PARTS 1 & 2 – IN THEORY AND PRACTICE
Hectoring And Censoring – And Climate Catastrophe
Last week, Guardian News & Media (GNM) published ‘Living Our Values’, an independently audited account of the company’s annual performance on sustainability issues. GNM, which encompasses the Guardian, the Observer and guardian.co.uk, claims to have strong environmental ambitions. Its ongoing mission: to seek out and “explore subjects like climate change, environmental degradation and social inequality” in ever greater depth.
The Guardian’s ultimate aim is to be nothing less than “the world’s leading liberal voice”. (Siobhain Butterworth, ‘Open door. The readers’ editor on… the Guardian’s green and global mission,’ November 17, 2008; http://www.guardian.co.uk/commentisfree/2008 s/nov/17/readers-editor-guardian-sustainability-business)

------------

EXERCISE 1 ▸ According to the text on the Guardian's sustainability report, which publications does Guardian News & Media encompass?
EXERCISE 2 ▸ In one to three sentences, explain how the text on the Guardian's sustainability report sets out the ongoing mission that accompanies GNM's claimed environmental ambitions.

------------

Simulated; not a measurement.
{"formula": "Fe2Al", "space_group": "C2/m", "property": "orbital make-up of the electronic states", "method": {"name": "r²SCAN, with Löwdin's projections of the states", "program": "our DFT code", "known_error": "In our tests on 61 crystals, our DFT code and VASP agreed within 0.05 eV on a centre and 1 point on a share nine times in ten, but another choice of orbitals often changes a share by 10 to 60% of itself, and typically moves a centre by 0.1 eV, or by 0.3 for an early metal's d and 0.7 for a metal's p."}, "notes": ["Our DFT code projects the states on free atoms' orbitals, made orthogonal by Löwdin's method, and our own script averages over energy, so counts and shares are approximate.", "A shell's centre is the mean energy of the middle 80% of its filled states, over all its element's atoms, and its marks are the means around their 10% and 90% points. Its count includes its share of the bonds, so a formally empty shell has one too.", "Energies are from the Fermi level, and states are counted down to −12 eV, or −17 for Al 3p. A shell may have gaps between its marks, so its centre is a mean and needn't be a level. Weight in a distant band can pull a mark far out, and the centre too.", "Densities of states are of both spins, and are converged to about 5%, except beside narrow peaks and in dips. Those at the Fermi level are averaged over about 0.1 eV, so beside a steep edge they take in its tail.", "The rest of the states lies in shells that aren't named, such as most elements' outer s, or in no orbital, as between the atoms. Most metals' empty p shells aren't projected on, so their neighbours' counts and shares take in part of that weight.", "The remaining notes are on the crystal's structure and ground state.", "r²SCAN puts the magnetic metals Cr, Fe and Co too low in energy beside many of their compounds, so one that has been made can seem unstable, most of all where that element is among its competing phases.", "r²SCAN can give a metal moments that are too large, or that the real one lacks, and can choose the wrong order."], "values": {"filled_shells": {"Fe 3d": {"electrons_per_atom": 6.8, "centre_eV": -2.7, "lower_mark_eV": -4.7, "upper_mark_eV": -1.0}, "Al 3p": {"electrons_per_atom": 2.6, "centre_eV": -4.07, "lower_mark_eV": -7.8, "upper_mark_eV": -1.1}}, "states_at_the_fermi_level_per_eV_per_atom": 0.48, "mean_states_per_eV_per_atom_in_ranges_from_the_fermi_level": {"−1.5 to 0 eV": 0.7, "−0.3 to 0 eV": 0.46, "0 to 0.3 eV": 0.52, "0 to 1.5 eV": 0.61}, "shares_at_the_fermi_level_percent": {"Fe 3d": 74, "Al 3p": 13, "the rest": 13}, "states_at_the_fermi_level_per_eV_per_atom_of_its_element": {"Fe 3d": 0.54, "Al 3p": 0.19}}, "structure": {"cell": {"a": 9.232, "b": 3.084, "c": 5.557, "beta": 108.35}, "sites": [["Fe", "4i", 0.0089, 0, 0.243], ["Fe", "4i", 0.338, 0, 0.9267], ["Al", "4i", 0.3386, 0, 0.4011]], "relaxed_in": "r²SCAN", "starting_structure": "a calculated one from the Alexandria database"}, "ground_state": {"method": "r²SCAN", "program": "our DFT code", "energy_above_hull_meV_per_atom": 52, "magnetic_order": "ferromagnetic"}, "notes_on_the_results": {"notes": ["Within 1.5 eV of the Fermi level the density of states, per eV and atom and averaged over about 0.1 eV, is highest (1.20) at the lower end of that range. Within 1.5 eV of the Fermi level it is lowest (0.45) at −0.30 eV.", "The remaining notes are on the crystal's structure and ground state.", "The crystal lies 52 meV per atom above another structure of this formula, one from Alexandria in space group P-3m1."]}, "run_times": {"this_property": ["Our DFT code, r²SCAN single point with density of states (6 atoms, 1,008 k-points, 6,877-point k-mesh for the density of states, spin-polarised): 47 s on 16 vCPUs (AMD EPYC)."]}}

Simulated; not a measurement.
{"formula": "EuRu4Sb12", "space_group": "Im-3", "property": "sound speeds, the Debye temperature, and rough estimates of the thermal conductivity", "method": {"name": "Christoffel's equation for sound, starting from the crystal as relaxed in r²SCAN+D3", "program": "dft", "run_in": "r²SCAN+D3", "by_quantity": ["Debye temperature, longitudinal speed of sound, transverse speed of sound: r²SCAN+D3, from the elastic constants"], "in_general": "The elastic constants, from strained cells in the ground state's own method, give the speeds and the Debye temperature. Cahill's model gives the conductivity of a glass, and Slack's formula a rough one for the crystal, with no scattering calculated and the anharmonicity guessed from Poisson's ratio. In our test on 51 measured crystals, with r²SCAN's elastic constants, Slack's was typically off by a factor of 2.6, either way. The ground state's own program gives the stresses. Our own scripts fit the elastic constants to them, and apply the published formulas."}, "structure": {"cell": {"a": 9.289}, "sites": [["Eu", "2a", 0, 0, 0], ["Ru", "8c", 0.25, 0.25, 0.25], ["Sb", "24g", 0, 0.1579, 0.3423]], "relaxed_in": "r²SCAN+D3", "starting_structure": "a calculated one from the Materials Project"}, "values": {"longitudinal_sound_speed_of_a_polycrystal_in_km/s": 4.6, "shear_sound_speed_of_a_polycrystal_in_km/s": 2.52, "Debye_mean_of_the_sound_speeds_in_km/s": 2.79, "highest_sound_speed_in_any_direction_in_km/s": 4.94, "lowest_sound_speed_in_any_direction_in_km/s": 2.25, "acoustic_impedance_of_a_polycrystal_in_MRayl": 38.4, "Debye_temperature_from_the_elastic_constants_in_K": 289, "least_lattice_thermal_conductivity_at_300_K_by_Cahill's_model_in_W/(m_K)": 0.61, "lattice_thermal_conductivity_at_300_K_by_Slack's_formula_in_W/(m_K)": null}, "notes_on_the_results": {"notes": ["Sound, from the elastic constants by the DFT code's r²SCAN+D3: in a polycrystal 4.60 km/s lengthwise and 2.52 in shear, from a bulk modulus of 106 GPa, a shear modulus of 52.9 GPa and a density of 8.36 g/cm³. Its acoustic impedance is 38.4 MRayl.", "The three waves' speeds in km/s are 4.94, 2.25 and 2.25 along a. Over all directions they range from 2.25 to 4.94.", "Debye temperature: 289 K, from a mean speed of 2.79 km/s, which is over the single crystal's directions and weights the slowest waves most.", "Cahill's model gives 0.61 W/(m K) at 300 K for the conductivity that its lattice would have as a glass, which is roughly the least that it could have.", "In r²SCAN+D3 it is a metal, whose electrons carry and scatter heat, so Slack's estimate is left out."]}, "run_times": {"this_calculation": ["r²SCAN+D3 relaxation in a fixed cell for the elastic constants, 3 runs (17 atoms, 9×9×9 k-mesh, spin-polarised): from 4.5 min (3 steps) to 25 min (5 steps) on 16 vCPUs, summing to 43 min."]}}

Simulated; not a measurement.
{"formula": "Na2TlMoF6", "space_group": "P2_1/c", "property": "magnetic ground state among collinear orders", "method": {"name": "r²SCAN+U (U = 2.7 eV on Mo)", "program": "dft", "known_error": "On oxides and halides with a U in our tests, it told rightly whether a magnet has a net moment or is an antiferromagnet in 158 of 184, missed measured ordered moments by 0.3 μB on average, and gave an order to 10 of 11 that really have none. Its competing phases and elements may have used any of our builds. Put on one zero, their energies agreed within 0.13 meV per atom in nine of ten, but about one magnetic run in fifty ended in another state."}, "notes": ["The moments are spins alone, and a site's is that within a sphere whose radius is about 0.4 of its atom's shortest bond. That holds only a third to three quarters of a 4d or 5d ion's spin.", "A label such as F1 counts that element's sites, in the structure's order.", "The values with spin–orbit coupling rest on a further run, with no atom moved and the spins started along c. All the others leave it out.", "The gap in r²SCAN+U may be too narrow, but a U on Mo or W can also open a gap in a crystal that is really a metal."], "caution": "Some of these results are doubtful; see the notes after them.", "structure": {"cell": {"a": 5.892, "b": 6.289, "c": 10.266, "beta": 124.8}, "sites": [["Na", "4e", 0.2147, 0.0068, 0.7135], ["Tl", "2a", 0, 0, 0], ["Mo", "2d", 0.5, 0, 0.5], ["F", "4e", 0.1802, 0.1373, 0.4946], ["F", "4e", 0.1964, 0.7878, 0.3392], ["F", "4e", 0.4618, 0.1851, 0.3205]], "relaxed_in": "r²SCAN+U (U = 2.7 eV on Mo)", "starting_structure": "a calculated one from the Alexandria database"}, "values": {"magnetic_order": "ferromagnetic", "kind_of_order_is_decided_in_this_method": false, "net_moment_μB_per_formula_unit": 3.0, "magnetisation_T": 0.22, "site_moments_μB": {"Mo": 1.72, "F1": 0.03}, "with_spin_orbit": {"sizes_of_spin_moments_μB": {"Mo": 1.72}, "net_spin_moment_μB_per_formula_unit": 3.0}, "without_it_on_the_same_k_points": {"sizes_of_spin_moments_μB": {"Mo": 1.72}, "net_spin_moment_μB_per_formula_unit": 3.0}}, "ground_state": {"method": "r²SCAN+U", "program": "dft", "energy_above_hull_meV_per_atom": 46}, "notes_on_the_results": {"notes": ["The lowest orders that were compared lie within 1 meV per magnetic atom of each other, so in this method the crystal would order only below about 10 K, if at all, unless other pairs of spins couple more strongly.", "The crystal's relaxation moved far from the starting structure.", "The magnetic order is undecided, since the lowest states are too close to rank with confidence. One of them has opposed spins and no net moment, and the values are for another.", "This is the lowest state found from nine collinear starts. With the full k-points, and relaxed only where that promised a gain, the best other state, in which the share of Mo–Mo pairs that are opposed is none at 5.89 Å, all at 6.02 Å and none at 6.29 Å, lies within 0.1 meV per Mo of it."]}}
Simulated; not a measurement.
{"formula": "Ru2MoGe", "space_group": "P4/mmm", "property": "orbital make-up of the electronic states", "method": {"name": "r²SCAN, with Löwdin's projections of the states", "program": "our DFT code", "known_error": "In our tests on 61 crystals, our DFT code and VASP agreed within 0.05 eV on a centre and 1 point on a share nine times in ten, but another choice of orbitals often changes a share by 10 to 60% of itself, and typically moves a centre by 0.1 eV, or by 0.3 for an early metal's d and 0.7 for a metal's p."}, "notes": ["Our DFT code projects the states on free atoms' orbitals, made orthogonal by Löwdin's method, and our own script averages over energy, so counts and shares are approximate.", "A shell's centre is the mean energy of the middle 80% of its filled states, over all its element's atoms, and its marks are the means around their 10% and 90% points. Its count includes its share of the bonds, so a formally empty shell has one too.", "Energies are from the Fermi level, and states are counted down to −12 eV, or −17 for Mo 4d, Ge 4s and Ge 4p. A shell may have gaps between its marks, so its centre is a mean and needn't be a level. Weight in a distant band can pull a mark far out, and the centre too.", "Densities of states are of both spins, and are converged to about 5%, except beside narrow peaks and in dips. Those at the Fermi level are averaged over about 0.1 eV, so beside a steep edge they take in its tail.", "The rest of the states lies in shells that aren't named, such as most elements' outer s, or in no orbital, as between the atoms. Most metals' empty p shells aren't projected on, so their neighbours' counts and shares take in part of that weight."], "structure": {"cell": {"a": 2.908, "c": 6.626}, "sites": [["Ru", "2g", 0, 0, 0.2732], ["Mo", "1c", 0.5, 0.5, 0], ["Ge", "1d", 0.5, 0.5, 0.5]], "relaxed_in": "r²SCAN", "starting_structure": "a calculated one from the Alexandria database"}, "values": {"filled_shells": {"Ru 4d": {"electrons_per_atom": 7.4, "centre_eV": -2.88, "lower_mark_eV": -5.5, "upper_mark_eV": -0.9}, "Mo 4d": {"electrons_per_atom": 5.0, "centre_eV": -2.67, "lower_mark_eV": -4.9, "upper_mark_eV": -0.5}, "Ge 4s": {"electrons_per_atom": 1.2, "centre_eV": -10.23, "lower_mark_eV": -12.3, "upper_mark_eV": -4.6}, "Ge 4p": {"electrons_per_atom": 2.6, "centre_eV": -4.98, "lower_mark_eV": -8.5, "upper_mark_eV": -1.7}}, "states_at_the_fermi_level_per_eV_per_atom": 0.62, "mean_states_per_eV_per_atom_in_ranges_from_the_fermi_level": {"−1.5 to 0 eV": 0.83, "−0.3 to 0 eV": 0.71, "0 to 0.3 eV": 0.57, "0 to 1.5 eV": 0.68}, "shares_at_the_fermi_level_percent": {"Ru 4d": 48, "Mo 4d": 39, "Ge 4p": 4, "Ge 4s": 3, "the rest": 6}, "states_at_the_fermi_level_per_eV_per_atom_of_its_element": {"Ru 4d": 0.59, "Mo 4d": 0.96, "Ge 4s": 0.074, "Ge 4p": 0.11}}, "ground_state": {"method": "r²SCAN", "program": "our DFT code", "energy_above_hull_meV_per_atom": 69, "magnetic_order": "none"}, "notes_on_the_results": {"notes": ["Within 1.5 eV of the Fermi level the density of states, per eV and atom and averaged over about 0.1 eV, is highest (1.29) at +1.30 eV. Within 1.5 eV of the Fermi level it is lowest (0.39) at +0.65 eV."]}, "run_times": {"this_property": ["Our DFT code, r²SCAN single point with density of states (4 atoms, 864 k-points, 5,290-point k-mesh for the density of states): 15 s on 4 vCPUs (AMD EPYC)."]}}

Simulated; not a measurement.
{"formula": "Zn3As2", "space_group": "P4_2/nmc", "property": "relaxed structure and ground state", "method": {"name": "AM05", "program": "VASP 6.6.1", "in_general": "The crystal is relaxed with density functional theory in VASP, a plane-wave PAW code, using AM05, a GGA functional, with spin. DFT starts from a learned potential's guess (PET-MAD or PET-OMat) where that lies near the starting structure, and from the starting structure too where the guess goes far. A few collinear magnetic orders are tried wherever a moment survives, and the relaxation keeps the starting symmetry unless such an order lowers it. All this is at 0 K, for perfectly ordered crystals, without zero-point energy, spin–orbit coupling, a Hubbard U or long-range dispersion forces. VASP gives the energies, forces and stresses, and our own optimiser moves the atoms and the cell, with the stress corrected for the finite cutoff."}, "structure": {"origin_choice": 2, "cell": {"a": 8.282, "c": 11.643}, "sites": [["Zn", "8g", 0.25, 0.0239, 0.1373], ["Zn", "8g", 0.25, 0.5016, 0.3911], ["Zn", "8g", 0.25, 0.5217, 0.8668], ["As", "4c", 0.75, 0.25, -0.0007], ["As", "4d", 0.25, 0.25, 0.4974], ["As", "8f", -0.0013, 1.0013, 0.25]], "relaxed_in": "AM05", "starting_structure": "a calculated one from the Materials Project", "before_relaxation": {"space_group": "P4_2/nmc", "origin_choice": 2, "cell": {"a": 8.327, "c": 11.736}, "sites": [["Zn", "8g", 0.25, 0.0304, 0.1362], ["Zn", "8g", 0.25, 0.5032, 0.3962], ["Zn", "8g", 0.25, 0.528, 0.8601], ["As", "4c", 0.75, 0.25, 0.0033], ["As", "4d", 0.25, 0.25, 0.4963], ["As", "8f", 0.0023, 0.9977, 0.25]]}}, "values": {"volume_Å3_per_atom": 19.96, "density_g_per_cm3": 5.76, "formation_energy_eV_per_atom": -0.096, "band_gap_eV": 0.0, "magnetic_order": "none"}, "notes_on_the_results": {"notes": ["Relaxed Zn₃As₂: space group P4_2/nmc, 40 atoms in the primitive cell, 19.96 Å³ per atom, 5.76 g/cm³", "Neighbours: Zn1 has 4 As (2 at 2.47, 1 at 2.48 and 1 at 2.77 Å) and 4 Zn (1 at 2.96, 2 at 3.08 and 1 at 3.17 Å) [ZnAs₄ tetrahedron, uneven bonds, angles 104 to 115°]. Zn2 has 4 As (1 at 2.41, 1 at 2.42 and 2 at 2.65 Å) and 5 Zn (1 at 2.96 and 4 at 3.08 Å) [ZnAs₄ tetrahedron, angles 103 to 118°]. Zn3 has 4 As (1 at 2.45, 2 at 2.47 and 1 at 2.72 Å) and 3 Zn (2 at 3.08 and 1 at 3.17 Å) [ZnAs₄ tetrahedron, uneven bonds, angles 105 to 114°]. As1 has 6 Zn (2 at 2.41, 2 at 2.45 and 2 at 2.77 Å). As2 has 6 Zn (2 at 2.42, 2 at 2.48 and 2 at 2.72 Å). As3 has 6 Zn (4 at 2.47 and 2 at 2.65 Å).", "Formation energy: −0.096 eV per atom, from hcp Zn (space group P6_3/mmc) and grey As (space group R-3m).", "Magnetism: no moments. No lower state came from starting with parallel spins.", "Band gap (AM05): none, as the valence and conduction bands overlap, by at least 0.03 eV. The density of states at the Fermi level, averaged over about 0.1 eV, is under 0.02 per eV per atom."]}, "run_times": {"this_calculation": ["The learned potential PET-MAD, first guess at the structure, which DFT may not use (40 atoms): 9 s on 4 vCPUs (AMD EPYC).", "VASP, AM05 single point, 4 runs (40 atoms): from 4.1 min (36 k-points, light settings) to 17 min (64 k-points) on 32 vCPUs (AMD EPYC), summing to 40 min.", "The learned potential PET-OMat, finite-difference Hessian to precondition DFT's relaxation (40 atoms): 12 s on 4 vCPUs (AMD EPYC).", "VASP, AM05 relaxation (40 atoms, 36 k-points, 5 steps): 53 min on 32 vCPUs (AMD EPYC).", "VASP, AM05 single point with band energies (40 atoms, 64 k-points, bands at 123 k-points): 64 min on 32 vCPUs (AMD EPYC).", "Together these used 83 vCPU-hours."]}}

------------

ANSWER AREA 1 ▸ The Guardian, the Observer and guardian.co.uk.

ANSWER AREA 2 ▸ GNM claims to have strong environmental ambitions. Its ongoing mission is to seek out and "explore subjects like climate change, environmental degradation and social inequality" in ever greater depth.